3. Vodka Stops Your Pie Dough from Becoming a Brick
Pie dough gets tough when gluten forms. Solution? Replace some of the water with vodka. It moistens the dough without triggering gluten formation, then evaporates in the oven, leaving a flaky crust so perfect it should be illegal.
4. The Microwave Will Save Your Garlic-Clogged Soul
Peeling garlic is a nightmare. But if you toss the cloves in the microwave for 15 seconds, the skin will slip off like a bad disguise in a spy movie. No more peeling like a peasant.

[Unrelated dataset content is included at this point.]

When the reaction Mo(PhEt)2 → C16H19Mo* + H* (by C-H scission; Mo(PhEt)2 = bis(ethylbenzene)molybdenum) at a full inhibitor layer of butanethiol (bound by BuSH → C4H9* + S* + ½ H2; 2.7 per nm²), less one molecule per cell, on bare W(110) (1.48 nm² cell, gas at 10 Pa) is calculated with transition-state theory on rev-vdW-DF2//r2SCAN+rVV10 (remark: not checked against measurements; a structure isn't fully relaxed; assumes that the H is carried off; with estimated vibrations), the log10 of the net rate per site in s⁻¹ at 150 °C, for this reaction in the absence of competing ones is 4.2, the log10 of the net rate per site in s⁻¹ at 250 °C, for this reaction in the absence of competing ones is 4.1 and the log10 of the net rate per site in s⁻¹ at 350 °C, for this reaction in the absence of competing ones is 4.0.
We ran transition-state theory on ωB97M-V//r2SCAN+rVV10 on the reaction O-H* + Si3H8 → O-SiH(SiH3)2* + H2 on a-Al₂O₃ with a surface OH coverage of 7.2 per nm² (1.11 nm² cell, gas at 10 Pa) (remark: r2SCAN+rVV10 missed its lab check on sticking probabilities; a higher saddle may lie on the way; includes a surface proton's move; one patch of a glass that a learned potential made; other bonds change too; the slab has a lower form) and found that its log10 of the net rate per site in s⁻¹ at 150 °C, for this reaction in the absence of competing ones is -4.9, its log10 of the net rate per site in s⁻¹ at 250 °C, for this reaction in the absence of competing ones is -4.3, its log10 of the net rate per site in s⁻¹ at 350 °C, for this reaction in the absence of competing ones is -3.9 and its log10 of the net rate per site in s⁻¹ at 450 °C, for this reaction in the absence of competing ones is -3.6.
We ran transition-state theory on optB88-vdW//r2SCAN+rVV10 on the reaction Ru(dmbd)(CO)3 → Ru(dmbd)(CO)2* + CO* (Ru(dmbd)(CO)3 = tricarbonyl(2,3-dimethylbutadiene)ruthenium) at a full inhibitor layer of trimethoxy(propyl)silane (bound by Si(nPr)(OMe)3 → SiC6H15O3* + ½ H2; 1.9 per nm²), less one molecule per cell, on bare Ru(0001) (1.57 nm² cell, gas at 10 Pa) (remark: not checked against measurements; from a constrained structure, not a true saddle; with estimated vibrations) and found that its log10 of the net rate per site in s⁻¹ at 150 °C, for this reaction in the absence of competing ones is 4.2, its log10 of the net rate per site in s⁻¹ at 250 °C, for this reaction in the absence of competing ones is 4.1 and its log10 of the net rate per site in s⁻¹ at 350 °C, for this reaction in the absence of competing ones is 4.1.
When the reaction OH* + PhPO3H2 → C6H6O3P* + H2O (PhPO3H2 = phenylphosphonic acid) on a-HfO₂ with a surface OH coverage of 6.7 per nm² (1.19 nm² cell, gas at 10 Pa) is calculated with transition-state theory on rev-vdW-DF2//r2SCAN+rVV10 (remark: this method missed its lab check on sticking probabilities; no saddle was found; one patch of a glass that a learned potential made; other bonds change too; with estimated vibrations), the log10 of the net rate per site in s⁻¹ at 150 °C, for this reaction in the absence of competing ones is 4.3, the log10 of the net rate per site in s⁻¹ at 250 °C, for this reaction in the absence of competing ones is 1.3, the log10 of the net rate per site in s⁻¹ at 350 °C, for this reaction in the absence of competing ones is 0.8 and the log10 of the net rate per site in s⁻¹ at 450 °C, for this reaction in the absence of competing ones is 0.8.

5. You Can Cook Steak in a Washing Machine (If You’re Insane Enough to Try It)
Sous vide cooks meat slowly in warm water. You know what else does? A washing machine set to hot. Vacuum-seal your steak, toss it in, and let the machine agitate it to culinary perfection. (Disclaimer: Do not do this unless you hate your appliances.)
6. Butter Your Peanut Butter Sandwich
You know what improves peanut butter sandwiches? More fat. A thin layer of butter under the peanut butter makes everything creamier, richer, and five times better. Accept it.
7. You Can Cook an Egg on a Newspaper Over a Candle
Place a raw egg inside a cone of rolled-up newspaper, light a candle underneath, and wait. The paper burns slowly and evenly, perfectly cooking the egg inside. It’s medieval, stupid, and somehow works.
8. Stop Stirring Your Risotto Like a Fool—Just Shake the Pot
Traditionalists say you must stir risotto constantly. Lies. Just shake the pan like you’re trying to wake it from a coma. The motion emulsifies the starch without overcooking it.
9. Want to Dry Herbs Fast? Stick Them in Your Car
If you need to dry fresh herbs quickly, don’t bother with an oven. Just put them on a tray and leave them in a hot car for a few hours. Instant herb preservation and a bonus fresh car smell.
10. Aluminum Foil Can Turn Into a Knife (Yes, Really)
Desperate times? Fold aluminum foil over itself 50+ times, hammer it flat, then sharpen it. Boom. Emergency kitchen knife. Will it work well? No. Will it work at all? Surprisingly, yes.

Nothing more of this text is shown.